Paul Krugman of the New York Times makes this claim because we do not allow businesses to deduct the cost of labor from their taxable revenue. But the claim is bogus for several reasons. First, we are reducing the corporate tax rate from 35 percent to 9 percent, so the tradeoff is a much lower rate paid on more of a company’s income. Second, we treat capital and labor the same, both with the corporate tax and with the income tax. That is fair and neutral. What’s more, the current system taxes both capital investment by business and capital gains by individuals. That’s a double tax, and the 9-9-9 plan eliminates it.


Actually – his plan does eliminate profits taxes replacing them with a value added tax which he simply admits in his discussion of claim 7:

The 9-9-9 plan is a really an 18 percent value-added tax plus a 9 percent income tax.


In other words, the plan represents a major shift away from income taxation to value added taxation. As such his plan would indeed tend to shift the tax burden away from high income individuals towards the rest of us even as Mr. Cain protests against claim 3.
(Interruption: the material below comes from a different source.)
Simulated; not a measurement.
{"formula": "CsH", "space_group": "Fm-3m", "property": "relaxed structure and ground state", "method": {"name": "B3LYP", "program": "dft", "in_general": "The crystal is relaxed with density functional theory in a plane-wave PAW code, using B3LYP, a hybrid functional that was fitted to molecules, with a fifth of exact exchange, with spin. DFT starts from a learned potential's guess (PET-MAD or PET-OMat) where that lies near the starting structure, and from the starting structure too where the guess goes far. A few collinear magnetic orders are tried wherever a moment survives, and the relaxation keeps the starting symmetry unless such an order lowers it. All this is at 0 K, for perfectly ordered crystals, without zero-point energy, spin–orbit coupling, a Hubbard U or long-range dispersion forces. Here r²SCAN relaxes each crystal first and searches its magnetic orders. B3LYP then relaxes it again on a coarser k-mesh, and its energy is corrected to the usual mesh by the change that r²SCAN shows between the two. In HSE06, where we tested it, that leaves an error of about 2 meV per atom in an insulator, and up to 20 in a metal. Where both functionals give a crystal no moments and a gap of over 0.15 eV, and r²SCAN shows that the coarser mesh displaces its structure, that is corrected in the same way."}, "values": {"volume_Å3_per_atom": 34.65, "density_g_per_cm3": 3.21, "formation_energy_eV_per_atom": -0.247, "band_gap_eV": 3.8, "least_direct_gap_eV": 3.8, "magnetic_order": "none"}, "structure": {"cell": {"a": 6.52}, "sites": [["Cs", "4a", 0, 0, 0], ["H", "4b", 0.5, 0.5, 0.5]], "relaxed_in": "B3LYP", "starting_structure": "a measured one from the Crystallography Open Database", "before_relaxation": {"space_group": "Fm-3m", "cell": {"a": 6.376}, "sites": [["Cs", "4a", 0, 0, 0], ["H", "4b", 0.5, 0.5, 0.5]]}}, "measured": ["Measured at an unlisted temperature: a = 6.376 Å (Wyckoff, Crystal Structures, volume 1, 1963; COD 9008622). The relaxed volume is 6.9% larger."], "notes_on_the_results": {"notes": ["Relaxed CsH: space group Fm-3m, 2 atoms in the primitive cell, 34.65 Å³ per atom, 3.21 g/cm³", "Neighbours: Cs has 6 H at 3.26 Å [CsH₆ octahedron]. H has 6 Cs at 3.26 Å.", "Formation energy: −0.247 eV per atom, from bcc Cs (space group Im-3m) and H₂ molecules.", "Magnetism: no moments.", "r²SCAN had relaxed the crystal to 32.40 Å³ per atom.", "Band gap (B3LYP): 3.80 eV, direct, at L. On this structure r²SCAN's gap is 2.75 eV, and direct."]}, "run_times": {"this_calculation": ["r²SCAN single point, 4 runs (2 atoms): from 2 s to 3 s (both of those: 8×8×8 k-mesh) on 4 vCPUs (Intel Xeon), summing to 10 s.", "r²SCAN relaxation (2 atoms, 5×5×5 k-mesh, 2 steps): 2 s on 4 vCPUs (Intel Xeon).", "B3LYP relaxation (2 atoms, 4×4×4 k-mesh, 4 steps): 7 s on 16 vCPUs (Intel Xeon).", "r²SCAN single point with band energies, 3 runs (2 atoms, 5×5×5 k-mesh): from 2 s (bands at 7 k-points) to 4 s (bands at 47 k-points) on 4 vCPUs (Intel Xeon), summing to 9 s.", "B3LYP single point with band energies (2 atoms, 5×5×5 k-mesh, bands at 1 k-point): 8 s on 16 vCPUs (Intel Xeon).", "Together these used 5.4 vCPU-minutes."]}}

Hat tip to Paul Krugman for pointing us to the Tax Policy Center analysis of who gains and who loses from this proposed overall of the tax system. Howard Gleckman provides a nice summary:

A middle income household making between about $64,000 and $110,000 would get hit with an average tax increase of about $4,300, lowering its after-tax income by more than 6 percent and increasing its average federal tax rate (including income, payroll, estate and its share of the corporate income tax) from 18.8 percent to 23.7 percent. By contrast, a taxpayer in the top 0.1% (who makes more than $2.7 million) would enjoy an average tax cut of nearly$1.4 million, increasing his after-tax income by nearly 27 percent. His average effective tax rate would be cut almost in half to 17.9 percent. In Cain’s world, a typical household making more than $2.7 million would pay a smaller share of its income in federal taxes than one making less than $18,000. This would give Warren Buffet severe heartburn.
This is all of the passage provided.